◆ WHAT IS EXPECTED
Nothing but an exact copy is wanted here: the line with "Ti8W2Os & C2/m" and all the lines that follow it in the entries below.

◆ RECORDS SHOWN
compound & space group & case & functional & remark & result & expt. \\
\hline
FeRh6In3 & P21/m & - & DFT-r2SCAN & - & E_form -0.28 eV atom⁻¹ & - \\
CoRu5Al6 & Cmmm & - & DFT-r2SCAN & - & bulk modulus K 205 GPa & - \\
Ca3ZnAl4O10 & Pca21 & - & DFT-r2SCAN & - & G-modulus 60 GPa; tensile modulus 151 GPa & - \\
chalcopyrite silver gallium disulfide & - & - & DFT-r2SCAN & - & volume 21.5 Å^3/atom & volume = 21.30 Å³/atom (diffraction) \\
Ni15Ti4O24 & Cm & - & DFT-r2SCAN & - & E_form -1.69 eV atom⁻¹ & - \\
Sc5CuIn3 & P63/mcm & (11-20) facet & r2SCAN+rVV10 & - & work function φ 4.01 eV & - \\
ErFe5Al7 & Imm2 & (001) facet & BEEF-vdW, on RPBE's structures & - & energy of adsorption Ead of hydrogen at the BEEF-vdW level -0.55 eV; energy of adsorption Ead of sulfur at the BEEF-vdW level -2.34 eV; E_ads(H) − E_ads(S) (BEEF-vdW) 1.79 eV & - \\
CaHf15O31 & P1 & - & DFT-HSE06 & - & calculated SOC-corrected band gap 4.90 eV & - \\
PbIn4Te7 & Pmn21 & - & DFT-r2SCAN & - & mass density 5.47 g cm⁻³; decomposition energy ΔEd (compound minus competing phases) 18 meV per atom; cohesive energy Ec 2.81 eV atom⁻¹ & - \\
Lu2UO6 & Immm & - & r2SCAN, harmonic & - & minimum optical phonon frequency at q = 0 (r2SCAN, imaginary given as negative) 102 cm^-1; highest q = 0 phonon frequency from the analytic part of the r2SCAN dynamical matrix 657 cm^-1; DFT (r2SCAN) frequency of the lowest-lying period-doubling lattice mode (imaginary taken as negative) 70 cm^-1; r2SCAN most negative phonon frequency (0 if no imaginary modes) 0 cm^-1; ω_max (r2SCAN) 676 cm^-1; r²SCAN mean phonon frequency 328 cm^-1 & - \\
rhombohedral BiAlO3 & R3c & start: r²SCAN, carriers: electrons & G₀W₀@r2SCAN, with spin-orbit coupling where it matters, averaged at 300 K & - & average electron effective mass (G0W0) 0.48 m_0 & - \\
Ac3AlS6 & Cmc21 & (221) surface & r2SCAN+rVV10 & - & γ_surf 0.69 J/m^2 & - \\
CaAc2S4 & I-42d & - & DFT-r2SCAN & - & calculated VBM–CBM gap 2.78 eV & - \\
PdSe2 & C2/c & - & DFT-r2SCAN & - & mass density 6.96 g cm⁻³; decomposition energy ΔEd (compound minus competing phases) -36 meV per atom; cohesive energy Ec 3.37 eV atom⁻¹ & PdSe2 (distorted pyrite-type orthorhombic, Pbca): density = 6.77 g/cm³ \\
In2SnO5 & Pnma & - & DFT-r2SCAN & - & mass density 7.07 g cm⁻³; decomposition energy ΔEd (compound minus competing phases) 77 meV per atom; cohesive energy Ec 4.56 eV atom⁻¹ & - \\
NaNi(SO4)F & C2/c & - & r2SCAN+U & - & total magnetic moment per atom 0.00 μ_B/atom & - \\
EuNiSi3 & I4mm & - & DFT-r2SCAN & - & E_form -0.58 eV atom⁻¹ & - \\
La2Bi & I4/mmm & - & DFT-r2SCAN & - & G-modulus 27 GPa; tensile modulus 69 GPa & - \\
CaFe2B6 & Immm & no spin & DFT-r2SCAN & - & calculated VBM–CBM gap 0.00 eV & - \\
Ti7Bi & Cmmm & - & r2SCAN+rVV10 & - & total magnetic moment per atom 0.00 μ_B/atom & - \\
Tl2Ge2Se5 & C2/c & - & r2SCAN+rVV10 & - & E_form -0.40 eV atom⁻¹ & - \\
Ta3Sn & Pm-3n & - & r2SCAN+rVV10 & - & total magnetic moment per atom 0.00 μ_B/atom & - \\
NbCoSi & Pnma & (012) facet, no spin & DFT-r2SCAN & - & γ_surf 2.92 J/m^2 & - \\
Dy2AgO4 & Cmce & - & DFT-HSE06 & 4f levels left out & calculated VBM–CBM gap 1.32 eV & - \\
In2BiSe & P-3m1 & neutral vacant Se site & r2SCAN+rVV10 & - & vacancy-induced change in total magnetic moment 0.00 μB & - \\
Ba3Ru2IrO9 & R-3m & - & DFT-r2SCAN & - & total magnetic moment per atom 0.00 μ_B/atom & - \\
titanous fluoride (TiF3) & C2/c & - & r2SCAN+U & - & total magnetic moment per atom 0.25 μ_B/atom & - \\
FeCo6Ga3 & P21/m & - & DFT-r2SCAN & - & mass density 8.87 g cm⁻³; decomposition energy ΔEd (compound minus competing phases) 28 meV per atom; cohesive energy Ec 4.30 eV atom⁻¹; electronic DOS g(EF) 0.27 per eV per atom & - \\
K2Nb3Se6 & Amm2 & - & r2SCAN+rVV10 & - & E_form -1.21 eV atom⁻¹ & - \\
Ti8W2Os & C2/m & no spin & DFT-r2SCAN & - & mass density 8.77 g cm⁻³; cohesive energy Ec 5.74 eV atom⁻¹; electronic DOS g(EF) 1.143 per eV per atom & - \\
Cs2RbSbCl6 & Fm-3m & (110) facet & HSE06, as a correction to r2SCAN+rVV10 & the crystal distorts in a learned potential & HSE06 ionisation potential (IP) 5.95 eV; electron affinity χ calculated with HSE06 1.79 eV & - \\
Pb2O3 & P21/c & - & HSE06 with spin-orbit coupling & - & calculated VBM–CBM gap 1.97 eV & - \\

◆ RESPONSE AREA
Ti8W2Os & C2/m & no spin & DFT-r2SCAN & - & mass density 8.77 g cm⁻³; cohesive energy Ec 5.74 eV atom⁻¹; electronic DOS g(EF) 1.143 per eV per atom & - \\
Cs2RbSbCl6 & Fm-3m & (110) facet & HSE06, as a correction to r2SCAN+rVV10 & the crystal distorts in a learned potential & HSE06 ionisation potential (IP) 5.95 eV; electron affinity χ calculated with HSE06 1.79 eV & - \\
Pb2O3 & P21/c & - & HSE06 with spin-orbit coupling & - & calculated VBM–CBM gap 1.97 eV & - \\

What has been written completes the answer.